- _Task directions_:
Which people are mentioned by name in the interview about 45 years at Trinity? List all of them.

- _Document text_:
It’s been great to be able to meet so many of the actors, meet so many of the directors, be a part of and be aware of how a company like this operates, a lot of which I never knew before I got involved.

Q: In your 45 years at Trinity, is there a production from the Trinity Department of Theatre Arts that is most memorable? 

A:  The Trinity theater opened with a production of “1776.” That was the big musical that year, and I was just kind of blown away.

The other one that always sticks in my mind is a Stephen Sondheim and Cole Porter show in what was then the Little Theater, up on the top of Trinity Hall on the third floor. The theater itself was a classroom that was converted.

In those days, they did small productions. Seeing some of the students I had in class perform, I still remember those shows. They are the early ones. There have just been so many good shows.

All the shows have stuck out. With Ms. Reedy’s shows, I’ve been really impressed with the theatrical component of it — just the stage craft that she’s managed to pull off. I thought particularly “The Three Musketeers” struck me as a really neat example of theater craft.

Q: What do you love most about Trinity? 

A: I have to say, it’s the people I work with. It’s the environment. I’m certainly a person who’s known to say, “Hey, let’s take a look at what we’re not doing well.” But I have to say that I’ve really loved the dedication that we have to our students. The dedication. The staff. And honestly, the thing I love is just, and I’ve missed it really this year, that one on one with people. Young people. That I miss a great deal. That in-person, in-classroom environment, but that’s probably the two things I love the most. I’ll probably miss the most the good friends I’ve worked with, students who are young and energetic — and kind of keep me that way.

- _Raw data_:
# Predictions of a model fitted to DFT for known or invented materials

With ML-r2SCAN+rVV10, we obtain for Te-Ge-Sb glass (34 at.% Ge and 29 at.% Sb, balance Te) (remark: a learned potential made the glass) a density of 5.71 g/cm³.
With ML-r2SCAN+rVV10, we obtain for amorphous Zn48Ga26Sb13In13 oxide (remark: a learned potential made the glass) a density of 5.82 g/cm³.
With ML-r2SCAN+rVV10, we obtain for hafnium silicon niobium aluminum oxide glass (Hf₀.₃₅Si₀.₃₁Nb₀.₁₉Al₀.₁₅O₂.₀₂) (remark: a learned potential made the glass) a density of 5.21 g/cm³.
Calculations on non-crystalline Al-Fe-Nb-Na (25 at.% Fe, 22 at.% Nb and 17 at.% Na, balance Al) with ML-r2SCAN (remark: a learned potential made the glass) yield a density of 4.43 g/cm³.
Calculations on amorphous Sc56Al44 oxide with ML-r2SCAN+rVV10 (remark: a learned potential made the glass) yield a density of 3.54 g/cm³.
Calculations on amorphous Co48B25P27 with ML-r2SCAN (remark: a learned potential made the glass) yield a density of 6.49 g/cm³.
With ML-r2SCAN+rVV10, we obtain for amorphous Sb39Ge37Te24 oxide (remark: a learned potential made the glass) a density of 5.17 g/cm³.
With ML-r2SCAN+rVV10, we obtain for amorphous Si61B15P14Ti10 oxide (remark: a learned potential made the glass) a density of 2.31 g/cm³.
Calculations on Sr₃₅.₇La₁₂.₆O₄₆N₅.₇ glass with ML-r2SCAN+rVV10 (remark: a learned potential made the glass) yield a density of 4.87 g/cm³.
Calculations on amorphous Sn52Ga32In16 oxide with ML-r2SCAN+rVV10 (remark: a learned potential made the glass) yield a density of 6.32 g/cm³.
Calculations on Zn-La-O glass (cation ratio Zn:La = 81:19) with ML-r2SCAN+rVV10 (remark: a learned potential made the glass) yield a density of 5.77 g/cm³.
Calculations on amorphous Sn84Se16 oxide with ML-r2SCAN+rVV10 (remark: a learned potential made the glass) yield a density of 6.16 g/cm³.
With ML-r2SCAN+rVV10, we obtain for zirconium tungsten niobium oxide glass (Zr₀.₅₅W₀.₃Nb₀.₁₅O₂.₃₇₅) (remark: a learned potential made the glass) a density of 5.51 g/cm³.
With ML-r2SCAN+rVV10, we obtain for hafnium indium oxide glass (Hf₀.₅₆In₀.₄₄O₁.₇₈) (remark: a learned potential made the glass) a density of 8.36 g/cm³.
Calculations on amorphous Si37La33Nb16Hf14 oxide with ML-r2SCAN+rVV10 (remark: a learned potential made the glass) yield a density of 5.13 g/cm³.
With ML-r2SCAN+rVV10, we obtain for gallium tin phosphorus oxide glass (Ga₀.₃₆Sn₀.₃₃P₀.₃₁O₁.₉₇₅) (remark: a learned potential made the glass) a density of 4.62 g/cm³.
Calculations on non-crystalline Fe-P-W (28 at.% P and 27 at.% W, balance Fe) with ML-r2SCAN (remark: a learned potential made the glass) yield a density of 10.74 g/cm³.
Calculations on Te-Se-P glass (25 at.% Se and 10 at.% P, balance Te) with ML-r2SCAN+rVV10 (remark: a learned potential made the glass) yield a density of 5.19 g/cm³.
Calculations on Hf₃₀.₁W₂.₄Si₂.₁O₅₃N₁₂.₄ glass with ML-r2SCAN+rVV10 (remark: a learned potential made the glass) yield a density of 9.10 g/cm³.
With ML-r2SCAN+rVV10, we obtain for zirconium titanium yttrium oxide glass (Zr₀.₅₈Ti₀.₃₉Y₀.₀₃O₁.₉₈₅) (remark: a learned potential made the glass) a density of 4.94 g/cm³.
With ML-r2SCAN+rVV10, we obtain for amorphous Zr69La31 oxynitride with 22% N (remark: a learned potential made the glass) a density of 5.74 g/cm³.
With ML-r2SCAN+rVV10, we obtain for Se-S-Sn-Te glass (26 at.% S, 10 at.% Sn and 3 at.% Te, balance Se) (remark: a learned potential made the glass) a density of 3.90 g/cm³.
With ML-r2SCAN+rVV10, we obtain for amorphous Si72Al16Y12 oxide (remark: a learned potential made the glass) a density of 2.70 g/cm³.
Calculations on non-crystalline Fe-Zr-Hf (21 at.% Zr and 9 at.% Hf, balance Fe) with ML-r2SCAN (remark: a learned potential made the glass) yield a density of 8.26 g/cm³.
Calculations on non-crystalline Fe-Si-B (8 at.% Si and 4 at.% B, balance Fe) with ML-r2SCAN (remark: a learned potential made the glass) yield a density of 7.32 g/cm³.
Calculations on amorphous Si48B40As12 oxide with ML-r2SCAN+rVV10 (remark: a learned potential made the glass) yield a density of 2.30 g/cm³.
Calculations on amorphous Si79Mo21 oxide with ML-r2SCAN+rVV10 (remark: a learned potential made the glass) yield a density of 2.79 g/cm³.
With ML-r2SCAN+rVV10, we obtain for silicon strontium niobium aluminum oxide glass (Si₀.₄₁Sr₀.₂₃Nb₀.₂₁Al₀.₁₅O₁.₈) (remark: a learned potential made the glass) a density of 3.46 g/cm³.
With ML-r2SCAN+rVV10, we obtain for Te-Al-Sb glass (14 at.% Al and 9 at.% Sb, balance Te) (remark: a learned potential made the glass) a density of 5.41 g/cm³.
Calculations on amorphous B63Si37 oxynitride with 15% N with ML-r2SCAN+rVV10 (remark: a learned potential made the glass) yield a density of 2.05 g/cm³.
With ML-r2SCAN+rVV10, we obtain for amorphous P22Te31Se22S25 (remark: a learned potential made the glass) a density of 4.00 g/cm³.
With ML-r2SCAN+rVV10, we obtain for titanium niobium tantalum oxide glass (Ti₀.₅₂Nb₀.₂₈Ta₀.₂O₂.₂₄) (remark: a learned potential made the glass) a density of 4.97 g/cm³.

{"formula": "glassy zirconium lutetium oxide (Zr0.89Lu0.11O1.945)", "xc": "ML-r2SCAN+rVV10", "remark": "a learned potential made the glass", "tensile modulus [GPa]": 138}
{"formula": "glassy ZTO (Zn:Sn = 61:39)", "xc": "ML-r2SCAN+rVV10", "remark": "a learned potential made the glass", "tensile modulus [GPa]": 112}
{"formula": "glassy Se-Si-S (34 at.% Si and 24 at.% S, balance Se)", "xc": "ML-r2SCAN+rVV10", "remark": "a learned potential made the glass", "tensile modulus [GPa]": 13.4}
{"formula": "amorphous Zr33Te67", "xc": "ML-r2SCAN+rVV10", "remark": "a learned potential made the glass", "tensile modulus [GPa]": 33.5}
{"formula": "glassy germanium silicon strontium oxide (Si/(Ge+Si+Sr) = 0.34, Sr/(Ge+Si+Sr) = 0.19)", "xc": "ML-r2SCAN+rVV10", "remark": "a learned potential made the glass", "tensile modulus [GPa]": 59}
{"formula": "glassy boron lanthanum silicon aluminum oxide (La/(B+La+Si+Al) = 0.23, Si/(B+La+Si+Al) = 0.2, Al/(B+La+Si+Al) = 0.18)", "xc": "ML-r2SCAN+rVV10", "remark": "a learned potential made the glass", "tensile modulus [GPa]": 67}
{"formula": "amorphous Fe76P13B11", "xc": "ML-r²SCAN", "remark": "a learned potential made the glass; the modulus is about 15% above a fully relaxed glass's", "tensile modulus [GPa]": 157}
{"formula": "amorphous H47Si38N9O6 at 2.040 g/cm³", "xc": "ML-r2SCAN+rVV10", "remark": "a learned potential made the glass", "tensile modulus [GPa]": 60}
{"formula": "non-crystalline Ca7Zn3", "xc": "ML-r²SCAN", "remark": "a learned potential made the glass; the modulus is about 15% above a fully relaxed glass's", "tensile modulus [GPa]": 21.8}
{"formula": "glassy SiCaYON (25.6 at.% Si, 8.1 at.% Ca, 5 at.% Y, 50.2 at.% O and 11 at.% N)", "xc": "ML-r2SCAN+rVV10", "remark": "a learned potential made the glass", "tensile modulus [GPa]": 93}
{"formula": "glassy Zr-Si-O (cation ratio Zr:Si = 52:48)", "xc": "ML-r2SCAN+rVV10", "remark": "a learned potential made the glass", "tensile modulus [GPa]": 92}
{"formula": "amorphous Ni84P16 oxynitride with 18% N", "xc": "ML-r2SCAN+rVV10", "remark": "a learned potential made the glass", "tensile modulus [GPa]": 100}
{"formula": "glassy Ge-Se-Te-Sb (37 at.% Se, 7 at.% Te and 6 at.% Sb, balance Ge)", "xc": "ML-r2SCAN+rVV10", "remark": "a learned potential made the glass", "tensile modulus [GPa]": 33.6}
{"formula": "glassy zirconium aluminum titanium oxide (Al/(Zr+Al+Ti) = 0.28, Ti/(Zr+Al+Ti) = 0.04)", "xc": "ML-r2SCAN+rVV10", "remark": "a learned potential made the glass", "tensile modulus [GPa]": 142}
{"formula": "amorphous B47C53 at 2.778 g/cm³", "xc": "ML-r2SCAN+rVV10", "remark": "a learned potential made the glass", "tensile modulus [GPa]": 469}
{"formula": "non-crystalline Co-W-Mo (33 at.% W and 26 at.% Mo, balance Co)", "xc": "ML-r²SCAN", "remark": "a learned potential made the glass; the modulus is about 15% above a fully relaxed glass's", "tensile modulus [GPa]": 191}
{"formula": "amorphous Zr68Ta26B6 oxide", "xc": "ML-r2SCAN+rVV10", "remark": "a learned potential made the glass", "tensile modulus [GPa]": 123}
{"formula": "amorphous Ge84B6Ba6Ti4 oxide", "xc": "ML-r2SCAN+rVV10", "remark": "a learned potential made the glass", "tensile modulus [GPa]": 46.8}
{"formula": "glassy silicon calcium tantalum oxide (Ca/(Si+Ca+Ta) = 0.34, Ta/(Si+Ca+Ta) = 0.17)", "xc": "ML-r2SCAN+rVV10", "remark": "a learned potential made the glass", "tensile modulus [GPa]": 71}
{"formula": "glassy C-Fe-O (47 at.% Fe and 4 at.% O, balance C, density 2.287 g/cm³)", "xc": "ML-r2SCAN+rVV10", "remark": "a learned potential made the glass", "tensile modulus [GPa]": 214}
{"formula": "glassy Sb-S-As (41 at.% S and 17 at.% As, balance Sb)", "xc": "ML-r2SCAN+rVV10", "remark": "a learned potential made the glass", "tensile modulus [GPa]": 22.8}
{"formula": "non-crystalline Fe-B-P (17 at.% B and 12 at.% P, balance Fe)", "xc": "ML-r²SCAN", "remark": "a learned potential made the glass; the modulus is about 15% above a fully relaxed glass's", "tensile modulus [GPa]": 169}
{"formula": "amorphous Ti66Ca14La16W4", "xc": "ML-r²SCAN", "remark": "a learned potential made the glass; the modulus is about 15% above a fully relaxed glass's", "tensile modulus [GPa]": 45.2}
{"formula": "amorphous Ni55Co26P15Y4", "xc": "ML-r²SCAN", "remark": "a learned potential made the glass; the modulus is about 15% above a fully relaxed glass's", "tensile modulus [GPa]": 126}
{"formula": "glassy (Ga0.93In0.07)2O3", "xc": "ML-r2SCAN+rVV10", "remark": "a learned potential made the glass", "tensile modulus [GPa]": 118}
{"formula": "glassy tungsten lithium phosphorus magnesium oxide (Li/(W+Li+P+Mg) = 0.25, P/(W+Li+P+Mg) = 0.25, Mg/(W+Li+P+Mg) = 0.04)", "xc": "ML-r2SCAN+rVV10", "remark": "a learned potential made the glass", "tensile modulus [GPa]": 41.3}
{"formula": "amorphous Si72Ca17Y11 oxynitride with 10% N", "xc": "ML-r2SCAN+rVV10", "remark": "a learned potential made the glass", "tensile modulus [GPa]": 83}
{"formula": "glassy gallium silicon zinc tungsten oxide (Si/(Ga+Si+Zn+W) = 0.26, Zn/(Ga+Si+Zn+W) = 0.19, W/(Ga+Si+Zn+W) = 0.14)", "xc": "ML-r2SCAN+rVV10", "remark": "a learned potential made the glass", "tensile modulus [GPa]": 67}
{"formula": "glassy zinc silicon boron oxide (Si/(Zn+Si+B) = 0.31, B/(Zn+Si+B) = 0.18)", "xc": "ML-r2SCAN+rVV10", "remark": "a learned potential made the glass", "tensile modulus [GPa]": 70}
{"formula": "amorphous B45H28N27 at 2.009 g/cm³", "xc": "ML-r2SCAN+rVV10", "remark": "a learned potential made the glass", "tensile modulus [GPa]": 168}
{"formula": "non-crystalline Co-Zr-C-P (39 at.% Zr, 6 at.% C and 5 at.% P, balance Co)", "xc": "ML-r²SCAN", "remark": "a learned potential made the glass; the modulus is about 15% above a fully relaxed glass's", "tensile modulus [GPa]": 117}
{"formula": "glassy aluminum hafnium barium oxide (Hf/(Al+Hf+Ba) = 0.31, Ba/(Al+Hf+Ba) = 0.27)", "xc": "ML-r2SCAN+rVV10", "remark": "a learned potential made the glass", "tensile modulus [GPa]": 86}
amorphous Si-Ca-O-N (cation ratio Si:Ca = 92:8, N/(N+O) = 0.42) was studied in ML-r²SCAN+rVV10 (remark: a learned potential made the glass), where its Young modulus equals 134 GPa.
Within ML-r2SCAN, LaZn2 [P63/mmc] is found to have an ω_p of 3.45 eV.
Within ML-r²SCAN+rVV10 with HSE06 band edges, P63/mmc Pt2B(0001) on F-43m SiC(110) (remark: this method failed a lab check) is found to have an n-type SBH of 0.75 eV.
Within ML-r²SCAN+rVV10, Ba5SeS4 [C2/m] (remark: without LO-TO splitting) is found to have a highest optical phonon frequency at Γ of 214 cm⁻¹.
Ce3As2P [P3m1] was studied in ML-r2SCAN, where its incompressibility equals 66 GPa.
monolayer BiOBr on Fe(110) was studied in ML-r²SCAN+rVV10 with HSE06 band edges (remark: this method failed a lab check), where its n-type SBH equals -0.56 eV.
Fe4IrPt [F-43m] was studied in ML-r2SCAN, where its E_form equals -0.12 eV atom⁻¹.
Ba2Al2O5 [Ima2] was studied in ML-HSE06, where its low-frequency dielectric constant equals 16.0.
Within ML-HSE06, Na4BeP2 [R-3m] is found to have an estimated energy gap of 1.89 eV.
Within ML-HSE06+SOC, the ZnCdSe (Zn content 68.75%)/InAs interface, strained to GaAs (001) (remark: this method failed a lab check) is found to have a valence-band edge of Zn0.6875Cd0.3125Se above that of InAs of -1.07 eV.
cubic ZnTe (110) deposited on cuprite Cu2O (110), lattice match 2 was studied in ML-r²SCAN+rVV10 with HSE06 band edges, where its valence-band edge of ZnTe above that of Cu2O equals 0.09 eV.
Ti6Ni7Al16 [Fm-3m] was studied in ML-r²SCAN, quasi-harmonic to first order, where its mean linear thermal expansion coefficient at 300 K from r2SCAN equals 9.7 ×10⁻⁶ K⁻¹.
A S_i center in ordered Hg0.5Cd0.5S [Pna2_1] was studied in ML-r²SCAN with HSE06 band edges (remark: further charges may be stable), where its (0/+) defect level above the top of the valence band equals 0.64 eV.
the In0.1875Al0.8125As0.8125P0.1875/InAlAs (In content 12.5%) interface, strained to GaAs (001) was studied in ML-HSE06+SOC (remark: this method failed a lab check), where its conduction-band edge of In0.125Al0.875As above that of In0.1875Al0.8125As0.8125P0.1875 equals 0.01 eV.
Within ML-r2SCAN, GaSnTaO6 [P-31c] is found to have a low-frequency dielectric constant of 23.2.
Within ML-BEEF-vdW, on RPBE's structures, the (10-10) facet of NiFe2AlTe2 [P6_3/mmc] is found to have a ΔE_ads of H* (DFT, BEEF-vdW) of -0.08 eV.
Within ML-r2SCAN, the (10-11) facet of Cd3Co6As4N2 [P-3m1] is found to have an E_vac − E_F of 4.56 eV.
hexagonal MoN (10-10) on a pyrochlore Gd2Sn2O7 (110) substrate was studied in ML-r²SCAN+rVV10 (remark: this method failed a lab check), where its work of separation W_sep equals 1.61 J/m2.
the ZrN (100)–ML PbI2 interface was studied in ML-r²SCAN+rVV10, where its rigid work of separation equals 1.53 J/m2.
Within ML-r²SCAN+D3, amorphous Ga–Ge–Si–Se–S (6 at.% Ga, 8 at.% Ge, 24 at.% Si, 8 at.% Se and 54 at.% S) (remark: a learned potential made the glass) is found to have an E_form of -0.50 eV atom⁻¹.
Within ML-r²SCAN+rVV10, monolayer PtSe2 on Td-MoTe2 is found to have a rigid work of separation of 0.28 J/m2.
α-Tl (0001) on a rhombohedral BiFeO3 (11-20) substrate was studied in ML-r²SCAN+rVV10 (remark: this method failed a lab check), where its work of separation W_sep equals 0.80 J/m2.
amorphous Zn63Hf23Si14 oxynitride with 12% N was studied in ML-r²SCAN+rVV10 (remark: a learned potential made the glass), where its E_form equals -2.22 eV atom⁻¹.
Cu16Zn7IrSn8Se24S8 [P1] was studied in ML-r2SCAN, where its incompressibility equals 67 GPa.
Si0.46875Ge0.4375Sn0.09375/Si on Si0.5Ge0.5(001) was studied in ML-HSE06+SOC (remark: this method failed a lab check), where its conduction-band edge of Si above that of Si0.46875Ge0.4375Sn0.09375 equals -0.45 eV.
Within ML-r²SCAN+rVV10, the MoB (112)–Co (0001) interface (remark: this method failed a lab check) is found to have a work of separation W_sep of 4.38 J/m2.
Within ML-r2SCAN, the (1 0 1) facet of HfNbGe [Pnma] is found to have an E_vac − E_F of 3.94 eV.
Within ML-r²SCAN+rVV10, amorphous Zr-La-O-N (cation ratio Zr:La = 78:22, N/(N+O) = 0.5) (remark: a learned potential made the glass) is found to have an E_form of -2.64 eV atom⁻¹.
Within ML-r2SCAN, K2Ba2GaGe2 [R-3m] is found to have a room-temperature resistivity of 81 μΩ·cm.
Within ML-r2SCAN, Zr6Si11 [P2_1/m] is found to have an incompressibility of 130 GPa.
Within ML-r²SCAN+rVV10, CsCHN4·H2O [Pmma] (remark: without LO-TO splitting) is found to have a highest optical phonon frequency at Γ of 3402 cm⁻¹.
The (0 1 0) facet of MoMnRuIr5 [Amm2] was studied in ML-r2SCAN, where its E_vac − E_F equals 4.98 eV.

# Approximate values from a learned model for known or invented materials

When CaZrGeO$_5$ in P$\bar{1}$ is calculated with ML-G0W0 with spin-orbit coupling, the predicted E$_{gap}$ is 6.45 eV. We ran ML-r2SCAN+rVV10 with HSE06 band edges on hexagonal CdS (10$\bar{1}$0) on rhombohedral Sb$_2$Te$_3$ (0001) and found that its valence-band edge of CdS above that of Sb$_2$Te$_3$ is -1.21 eV. When cubic SrO (100) on TiO$_2$ (100) [P4$_2$/mnm] is calculated with ML-r2SCAN+rVV10 with HSE06 band edges, the valence-band edge of SrO above that of TiO$_2$ is 2.24 eV. We ran ML-r²SCAN on Ir$_2$Si on a GaP (001) substrate and found that its γ$_{int}$ is 0.80 J/m^2. When Fr$_2$VCl$_6$ in I4/mmm is calculated with ML-r2SCAN+U+rVV10, the m$_e$* is 5.0 m0. We ran ML-r2SCAN+rVV10 on amorphous Si75B25 oxynitride with 74% N (remark: a learned potential made the glass) and found that its ρ is 2.74 g/cc. When CeSbO3 in Pnma is calculated with ML-r2SCAN+U and PBEsol+U, the static k value is 24.3. When trigonal ZrTe$_2$ (0001) on rhombohedral RbSmS$_2$ (0001) is calculated with ML-r2SCAN+rVV10 (remark: this method failed a lab check), the W$_{sep}$ is 0.30 J/m^2. When the (131) face of Zr$_2$BN in Cmcm is calculated with ML-r²SCAN, the surface energy γ is 2.08 J/m^2. We ran ML-HSE06 on magnesium perchlorate (Mg(ClO$_4$)$_2$) in P2$_1$/c and found that its electronic dielectric constant is 2.28. When Pm-3m ScPt3(111) on Amm2 BaTiO3(010) is calculated with ML-r2SCAN+rVV10 (remark: this method failed a lab check), the W$_{sep}$ is 1.62 J/m^2. We ran ML-r2SCAN+rVV10 with HSE06 band edges on a 1T-TaS$_2$ contact to Bi$_2$Se$_3$ monolayer (remark: this method failed a lab check) and found that its electron injection barrier is -0.20 eV. When the (210) surface of ZnO2 in Pa-3 is calculated with ML-r²SCAN, the surface energy γ is 1.12 J/m^2. We ran ML-r²SCAN on Ag$_3$TiF$_9$ in P2$_1$ and found that its hole mass is 9.6 m0. When Si$_2$(CN$_2$)Br$_6$ in Cmmm is calculated with ML-r2SCANh (remark: without LO-TO splitting), the highest optical phonon frequency at Γ is 1921 cm-1. We ran ML-r²SCAN on Rb$_3$Ca$_6$Ta$_2$Tl$_5$F$_{30}$ in Ima2 and found that its static k value is 12.1. When HfPd3 on α-Ga2O3(0001) is calculated with ML-r2SCAN with HSE06 band edges (remark: this method failed a lab check), the electron injection barrier is 0.69 eV. We ran ML-HSE06 on a learned potential's paths on Ba vacancy migration in Ba$_3$Ra$_9$Cr$_8$O$_{36}$ in F$\bar{4}$3m (ion charge: 2, path: the easiest) and found that its barrier height for migration is 2.04 eV. When amorphous Ge63Al37 oxide is calculated with an ML model of a learned potential, the ρ is 3.24 g/cc. When the (001) face of Bi$_2$MoO$_6$ in P4$_2$/mnm is calculated with an ML model of the study of adsorption in HSE06+D4 (starting from r2SCAN's structures), the adsorption energy of fluorine from HSE06 with the D4 dispersion correction is 1.17 eV. When a cubic YH$_2$ (111)/orthorhombic La$_2$TiO$_5$ (010) stack is calculated with ML-r2SCAN+rVV10 with HSE06 band edges (remark: this method failed a lab check), the electron injection barrier is 0.69 eV. We ran ML-r²SCAN on Nb3Mo2TcGa2 in C2 and found that its shear modulus is 100 GPa. We ran ML-r2SCAN with HSE06 band edges on WIr3 on BeTe(001) (remark: this method failed a lab check) and found that its electron injection barrier is 2.20 eV. We ran ML-r²SCAN on Lu4Si3O12 in R-3 and found that its E$_{form}$ is -3.48 eV/atom. When amorphous Sn6Ge63Te31 is calculated with ML-r2SCAN with HSE06's shift (remark: a learned potential made the glass; this method failed a lab check), the predicted optical band gap (Tauc) is 0.27 eV. When amorphous Hf73Si27 oxynitride with 7% N is calculated with ML-r2SCAN+rVV10 (remark: a learned potential made the glass), the ρ is 7.62 g/cc. When gamma-magnesium orthosilicate is calculated with ML-r²SCAN, the mean linear CTE at room temperature is 6.7 ppm/K. We ran ML-r²SCAN on Ti2Ni3 in Cmcm and found that its mean linear CTE at room temperature is 10.7 ppm/K. We ran ML-r2SCAN+rVV10 with HSE06 band edges on monoclinic TiS$_3$ (001) on PuBr3-type DyCl$_3$ (010) (remark: 4f levels left out) and found that its valence-band edge of TiS$_3$ above that of DyCl$_3$ is 2.64 eV. We ran ML-r2SCAN with HSE06 band edges on a missing Rh atom in LiZrRhGe in Imm2 (growth conditions giving the lowest defect formation energy) (remark: further charges may be stable) and found that its E$_{form}$ (E$_F$ at midgap) is 1.41 eV. We ran ML-r2SCAN+rVV10 on NiAl (110) bonded to YF$_3$ (111) (β-YF3 structure) (remark: this method failed a lab check) and found that its W$_{sep}$ is 0.62 J/m^2. We ran ML-r²SCAN on Sc5In2Pb2 in Cmce and found that its E$_{form}$ is -0.55 eV/atom.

- _Completed exercise_:
- Stephen Sondheim
- Cole Porter
- Ms. Reedy